Add Multi-Token Prediction (MTP) inference support
Wires MTP speculative decoding into `generate()` for DeepSeek-V3 and GLM-4 MoE
checkpoints that ship MTP modules (DeepSeek-V3 at `model.layers.61`,
GLM-4 MoE at `model.layers.46`/`.92` — previously hidden by
`_keys_to_ignore_on_load_unexpected`).
**Model side**
- New `num_nextn_predict_layers: int = 0` on `DeepseekV3Config` /
`Glm4MoeConfig` (propagates to downstream variants). Default keeps the
existing no-op behavior.
- `DeepseekV3MTPLayer` / `Glm4MoeMTPLayer` modules mirror the DeepSeek-V3
spec as implemented in vLLM: `enorm` + `hnorm` RMSNorms → concat → linear
`eh_proj(2H → H)` → a full decoder block → `shared_head (norm + lm_head)`.

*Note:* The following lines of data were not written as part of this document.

Calculated properties

tetragonal strontium titanate [#140], V_O-V_Ti associate, charge -2, on the O site with 2 Ti at 1.96 Å and 4 Sr at 2.67 to 2.85 Å by r2SCAN (remark: such values missed their lab check) → initial-state O 1s binding-energy shift from the perfect crystal (one atom 3.4 Å from the defect's centre) 0.10 eV, initial-state O 1s binding-energy shift from the perfect crystal (one atom 4.8 Å from the defect's centre) 0.77 eV
bare C54-TiSi2(001), tricarbonyl(2,3-dimethylbutadiene)ruthenium adsorbed, 1.57 nm² cell by r2SCAN+rVV10 (remark: the slab has a lower form) → shortest distance from the molecule's O to the surface's Ti 1.90 Å, shortest distance from the molecule's C to the surface's Si 1.90 Å, shortest distance from the molecule's Ru to the surface's Si 2.44 Å, elongation of the molecule's most stretched C-O bond on adsorption 20 %, net Bader charge of the adsorbed molecule -3.52 e
amorphous phase of In-Ga-Zn-O with 2:1:1 cation stoichiometry, O atom (bonded to 1 In, 1 Ga and 1 Zn; to 1 In, 2 Ga and 1 Zn without the defect; 2.56 Å from the defect) at an O vacancy (charge 0; the missing O was bonded to 1 In, 1 Ga and 1 Zn; nearest metals Zn at 1.5 Å, Ga at 1.7 Å, In at 2.1 Å, Ga at 2.9 Å and Zn at 3.5 Å) by LAK on r2SCAN geometries (remark: such values missed their lab check; a learned potential made the glass) → quadrupole coupling C_Q of ¹⁷O -3.74 MHz
bare wurtzite ZnO(10-10), ordered monolayer of the thiol C4H10S (R-SH → RS* + H*, R = butyl, H* on a surface anion), molecular coverage 4.47 nm⁻², 3 per periodic cell by rev-vdW-DF2 (remark: this kind of calculation missed its lab check) → monolayer thickness (from the uncoated surface's top atom to the molecules', not counting H) 6.2 Å
Si3N4(0001) (β phase, NH2: 6.0 nm⁻², NH: 6.0 nm⁻²), N atom (in AlCl2H5HfN3; bonded to 2 H, Al and Hf) of the adsorbed product of the step Hf-N-H* + AlCl3 → Hf-N-AlCl2* + HCl (earlier: HfCl4 binds at N-H and loses Cl as HCl, then NH3 replaces the grafted group's Cl with NH2, releasing HCl (three times)), at a coverage of 0.67/nm² by HSE06 ΔSCF on r2SCAN+rVV10 geometries (remark: its lab check passed, but had no case like this; the product may have lower forms) → core-level N 1s binding energy (from the vacuum level of the adsorbate-free surface, calibrated to one measured line) 402.13 eV, core-level N 1s binding-energy shift (relative to the substrate's own line) 1.70 eV
gas-phase reaction InH2 → InH + H by a collision-limit estimate on PBE0-D3(BJ) (remark: not checked against measurements) → log10 of an upper bound on the high-pressure rate constant in s⁻¹ (200 °C) -0.7, log10 of an upper bound on the high-pressure rate constant in s⁻¹ (300 °C) 2.1, log10 of an upper bound on the high-pressure rate constant in s⁻¹ (400 °C) 4.1
the reaction Al(Me-amd)(CH3)2* → Al(Me-amd)(CH3)* + CH3* on Cu(111), Me-amd: N,N'-dimethylacetamidinate by harmonic transition-state theory on rev-vdW-DF2 (remark: this method missed its lab check on barriers) → log10 of the forward rate constant in s⁻¹ (200 °C) 9.5, log10 of the forward rate constant in s⁻¹ (300 °C) 10.2, log10 of the forward rate constant in s⁻¹ (400 °C) 10.7, log10 of the backward rate constant in s⁻¹ (300 °C, per site at unit coverages) 7.2, log10 of the reaction probability per collision from the gas (300 °C) -2.5
amorphous gallium zinc oxide with an atomic Ga:Zn ratio of 2:1, O atom (bonded to 3 Ga at 1.83 to 1.98 Å) (the higher in coupling of 2 such), melt-quench model no. 2, without defects by r2SCAN with semicore states (remark: such values missed their lab check; a learned potential made the glass) → quadrupole coupling C_Q of ¹⁷O 5.79 MHz
amorphous phosphosilicate with a 1:8 phosphorus-to-silicon atom ratio (represented by Si32P4O74), reaction P-O + HCl → P-Cl + H-O of one molecule with one P-O bond, lowest among the bonds of this kind examined by rev-vdW-DF2 on r2SCAN+rVV10 geometries (remark: barely checked against measurements; the glass is a bond-switching model; probably about 0.2 eV too low, to judge by coupled cluster on molecules; a higher saddle may lie on the way) → transition-state energy (relative to the free gas and the empty glass) 1.21 eV
the reaction Ru(Me-amd)* → Ru(CH3NC(CH3)NCH2)* + H* on Ru(0001), Me-amd: N,N'-dimethylacetamidinate by RPBE//rev-vdW-DF2 (remark: this method puts whole depositions too far uphill) → reaction energy (each species adsorbed separately) -0.53 eV
non-crystalline InGaZnO4, In atom (bonded to 5 O at 2.01 to 2.36 Å), melt-quench model no. 4, without defects by LAK on r2SCAN geometries (remark: such values missed their lab check, which had only other elements; a learned potential made the glass) → quadrupole coupling C_Q of ¹¹⁵In -249 MHz
BH(ads) on Rh(211) by rev-vdW-DF2 → net Bader charge on the adsorbate 0.15 e, work function change on adsorption (one adsorbate per 1.07 nm²) 0.06 eV, highest harmonic wavenumber of the adsorbate 1308 cm-1
gas-phase reaction Ta(tBu)Cl4 → TaCl4 + tBu by r2SCAN-D4//PBE0-D3(BJ) → bond dissociation enthalpy at 298 K 158.6 kJ/mol
gas-phase reaction SiI3OC(CH3)(CHC(CH3)(O)) → CH3CCC(CH3)O + SiI3OH by transition-state theory on ωB97M-V//PBE0-D3(BJ) with Lindemann falloff (remark: this method missed its lab check on main-group rates) → log10 of the rate constant in s⁻¹ (300 °C, in 100 Pa of N2) -13.6
gaseous OsF5, name: osmium pentafluoride by B2GP-PLYP-D3(BJ)//ωB97X-D3(BJ) (remark: not checked against measurements) → vertical ionization energy 11.56 eV, adiabatic ionization energy 11.07 eV, vertical electron affinity 3.43 eV, adiabatic electron affinity 4.05 eV, anion vertical detachment energy 4.97 eV
amorphous In-Ga-Zn oxide (In:Ga:Zn = 2:3:1), O atom (bonded to 1 In and 2 Ga at 1.82 to 2.18 Å), defect-free, quenched sample 1 by HSE06 on r2SCAN geometries (remark: such values missed their lab check; a learned potential made the glass) → quadrupole coupling C_Q of ¹⁷O 4.85 MHz
gaseous TiClBr3, name: tribromochlorotitanium by binary-encounter-Bethe (BEB) theory on Hartree-Fock orbitals with an ωB97M-V threshold (remark: not checked against measurements; Hartree-Fock's electronic state may differ from DFT's) → peak total electron-impact ionization cross section 16.8 Å², electron energy at the peak of the ionization cross section 68 eV
beta-gallium oxide, Fe_Ga defect, Wyckoff letter i, multiplicity 4, bonded to 6 O, mean bond length 2.00 Å by DD-RSH-CAM (remark: the carriers may be the host's own; a charge may not be stable; this method missed its lab check on levels) → zero phonon line (electron capture at charge +3) 4.46 eV, relaxation energy (electron capture at charge +3) 1.25 eV, mean phonon energy (electron capture at charge +3) 51 meV, lower bound on the Huang Rhys factor (electron capture at charge +3) 24.6, classical barrier to nonradiative capture (electron capture at charge +3) 2.05 eV, emission peak if radiative (electron capture at charge +3) 3.21 eV
ZrO2 in the tetragonal P42/nmc structure with Gd replacing 6.25% of the cations, charge-balanced by vacancies on 1.56% of the O sites, polar-phase (111) in-plane lattice, ε_∥ = -1%, this phase in its lowest-energy epitaxial orientation, single quasirandom Zr30Gd2O63 supercell by r2SCAN+rVV10 (remark: this method missed its lab check) → mean static permittivity (at fixed strain) 42.1, static permittivity normal to the film (at fixed strain, with its fourfold axis at about 55° to the film's normal) 49.1, lowest principal static permittivity (at fixed strain) 21.1, middle principal static permittivity (at fixed strain) 42.7, highest principal static permittivity (at fixed strain) 62.6
wz-ZnO with a cation-site Ca concentration of 25%, (0001) film, -3% biaxial strain, one Zn36Ca12O48 SQS by PBEsol (remark: not checked against measurements) → longitudinal sound speed along c at open circuit 6.37 km/s
gas-phase abstraction pathway from ScCl3 + SiH3 to ScCl2 + SiH3Cl by ωB97X-D3(BJ) → reaction entropy at 298 K and 1 bar -8.3 J/(mol K), zero-point contribution to the reaction enthalpy 8.9 kJ/mol
bare Pt(111), reaction SiMe3(NMe2) → SiMe3* + NMe2* (SiMe3(NMe2) = (dimethylamino)trimethylsilane), 1.07 nm² cell, gas at 10 Pa by transition-state theory on r2SCAN+rVV10 (remark: this method missed its lab check on sticking probabilities; its electronic state is in doubt; the product can fall back, so it assumes a further step that takes 1 s; with estimated vibrations) → log10 of the net rate per site in s⁻¹, ignoring competing reactions (150 °C) 0.6, log10 of the net rate per site in s⁻¹, ignoring competing reactions (250 °C) 1.9, log10 of the net rate per site in s⁻¹, ignoring competing reactions (350 °C) -0.6, log10 of the net rate per site in s⁻¹, ignoring competing reactions (450 °C) -2.7
GaSb [F-43m], Si on Ga's site at the intrinsic stacking fault on (111), charge +1 by PBEsol on r2SCAN geometries (remark: not checked against measurements) → segregation energy (on the site nearest the fault plane, negative if bound, from the side of the polar fault on which the guest's energy is lower) -0.011 eV
non-polar orthorhombic (Pbcn) HfO2 with C on 3.12% of the cation sites, stress-free, one quasi-random Hf31CO64 cell by HSE06 on r2SCAN+rVV10 geometries (remark: not checked against measurements) → theoretical band gap (counting any defect levels) 6.01 eV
First-principles data

Formula	Symmetry	Case	measured	Method	Remark	Cell volume per atom [Å^3/atom]
MgRuSn	Pmmm	-	-	PET-OMat-S (machine-learned potential)	-	20.8
O1-nickel(IV) oxide	-	-	-	SCAN+rVV10	-	9.7
tetragonal scheelite BiVO4	I41/a	+3% biaxial strain in the (110) plane	unstrained BiVO4 (Pbcn): volume = 13.44 Å³/atom (diffraction)	PBEsol	-	13.0
beta-cristobalite silicon dioxide	I-42d	-	SiO2 (P3221): volume = 12.56 Å³/atom (diffraction)	rigid-ion Morse (force field)	doubtful	17.0
BaCuSb	P-6m2	-	-	rSCAN	-	29.2
LiNbO3-type magnesium metatitanate	-	+1% uniaxial strain along [11-20]	unstrained MgTiO3 (R-3): volume = 10.26 Å³/atom (diffraction)	PET-OMat-S (machine-learned potential)	-	10.6
Ag2TeBr6	R-3	-	-	r2SCAN+D3(BJ)	-	29.2
KHS	P21/m	-	-	r2SCAN	-	23.1
silicon monophosphide	R-3m	-	SiP (Cmc21): volume = 20.64 Å³/atom (293 K, diffraction)	MACE-MPA-0+D3(BJ) (machine-learned potential)	-	20.0
W2TaVC2	Cm	-	-	MS-PBEl	-	12.4
InGa3P2As2	P3m1	-	-	optB88-vdW	-	24.0
MnAlSn	Pnma	+0.8% biaxial strain in the (001) plane	-	r2SCAN	-	15.4
AlB3N3Sb	R3m	-	-	AM05	-	9.8
Cu3AgIn	Cm	-	-	r2SCAN	-	14.6
silver vanadium trioxide	Cm	-	AgVO3 (C2/c): volume = 14.08 Å³/atom (diffraction)	PBEsol	-	17.8
anatase TiO2	I41/amd	-	volume = 11.37 Å³/atom (298 K, diffraction)	r2SCAN	-	11.5
CsRbBr2F2	I4mm	at 1 GPa	-	HSE06	-	28.4
InAlP2	Pmn21	-	-	r2SCAN+D3(BJ)+SOC	-	22.7
distrontium stannate	Pbam	-	-	HSE06	-	14.7
wurtzite indium(III) arsenide	P63mc	+1.6% uniaxial strain along [0001]	unstrained InAs (F-43m): volume = 27.79 Å³/atom (diffraction)	r2SCAN	-	28.8
ZrNiSi	I4/mmm	-	-	MACE-MPA-0 (machine-learned potential)	-	15.2
iron distannide	Fmmm	-	FeSn2 (I4/mcm): volume = 18.97 Å³/atom (diffraction)	SevenNet-l3i5 (machine-learned potential)	-	19.2
Rh2In3	P-3m1	-1.6% uniaxial strain along [0001]	-	r2SCAN	-	19.0
YHBr2	P63/mmc	+1.2% biaxial strain in the (0001) plane	-	rVV10	-	22.8
SrNbNO2	I4cm	+1% uniaxial strain along [110]	-	SevenNet-l3i5+D3(BJ) (machine-learned potential)	-	13.5
MgScRh	I4mm	-	-	r2SCAN	-	18.4
Ba2AgCuTe2F2	P-4m2	at 3 GPa	-	LDA	-	21.2
CdSnN2	I-42d	-	-	vdW-DF-cx	-	15.7
NbRh4Al5	P4/mmm	-	-	LDA	-	13.6
Pb3SnS4	R-3m	+2.4% biaxial strain in the (0001) plane	-	r2SCAN	-	26.7
C2F6O3	P-1	at 6 GPa	C2F6O3 (P-1) at ambient pressure: volume = 12.73 Å³/atom (diffraction)	HSE06+D3(BJ)	-	9.8
Cu2ZnPbSe4	I-4	at 6 GPa	-	HISS	-	21.9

DFT results

NF3 adsorbate on a dried a-SiO2 slab with strained, exposed Si and 1.4 free OH groups/nm², coverage 0.69 per nm², reacted: split into NOF (with O from the surface, unbound) and 2 × F (on Si), 2 F-N bonds opened
functional: rev-vdW-DF2//r²SCAN+rVV10
remark: the same calculation in r2SCAN+rVV10 missed its lab check; one small patch, and a learned potential made the glass; the surface is metastable, as it has a lower form; other products may be lower
reactive adsorption energy from the gas (negative if exothermic): -5.13 eV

crystal  space group  case  theory  average nearest-neighbor distance [angstrom]  extent of the slab's atomic coordinates along the surface normal [angstrom]  closest atom–atom distance [angstrom]
La₃GeS₂(112̄0) surface  P3̄m1  8.5 Å thick layer  r2SCAN  2.888  6.605  2.845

Computed values

HSE03 gives Cs$_{4}$GaTaCl$_{12}$ in R$\bar{3}$m, no. 166 a calculated smallest direct gap of 2.125 eV.
PBE gives Be$_{3}$CdO$_{4}$ in Amm2, no. 38 (with the lattice vectors of Be$_{3}$CuO$_{4}$) a calculated band gap of 2.48 eV.
HSE06 gives beta-manganese(IV) oxide in P4$_{2}$/mnm, no. 136 (-1.2% isotropic strain within the (001) plane) (remark: doubtful: differences from other cells or methods may come from unequal k-meshes, smearings or other settings) a largest spin moment on one atom of 2.503 μB. In experiments on unstrained MnO2 (rutile, P42/mnm), the ordered moment is 2.34 μB (for Mn, neutron scattering).
PET-OMat-S (machine-learned potential) gives Ge$_{9}$SnSi$_{2}$ in Cm, no. 8 (+3% uniaxial strain parallel to [010]) an energy relative to the unstrained cell of 6.511 meV/atom and a uniaxial stress, positive in tension of 2.885 GPa.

- `DeepseekV3Model` / `Glm4MoeModel` extend `self.layers` past
`num_hidden_layers` with MTP modules; the base `forward` still iterates
only `self.layers[: num_hidden_layers]`. MTP is reached exclusively via a
new `model.forward_mtp(input_ids, previous_hidden_state, past_key_values,
position_ids, mtp_depth)` helper (lazily extends the KV cache for MTP
layer indices).
**Generation side**
- `GenerationConfig.use_mtp: bool = False` and a new
`GenerationMode.MTP_DECODING` routed from `get_generation_mode` whenever
the base mode is greedy or sample.
- `_mtp_decoding` in `generation/utils.py`: main forward → sample `x_{t+1}`
→ chain K MTP depths for draft tokens → single verify forward → reuses
`_speculative_sampling` for accept/reject → `past_key_values.crop`.
Batch size 1, dynamic cache; leaves `_assisted_decoding` untouched.
- `ContinuousBatchingManager` refuses `use_mtp=True` for now —
paged-attention slot reservation + per-request accept/reject is tracked
separately and will come as a follow-up.
**Tests**
- `tests/generation/test_mtp.py` covers: mode dispatch, greedy
token-for-token parity vs plain `_sample` for K=1/2/3 on both models,
`num_nextn_predict_layers=0` rejection, layer extension, base-forward
equivalence when MTP layers are added, `forward_mtp` shapes, and the
`generate_batch` `NotImplementedError`.
All 9 MTP tests pass locally. `make style` clean. `make fix-repo` clean
apart from the pre-existing `mlinter._using_rule_specs` env mismatch in
`check_modeling_rules_doc.py` / `check_modeling_structure.py` that also
fails on an unmodified checkout.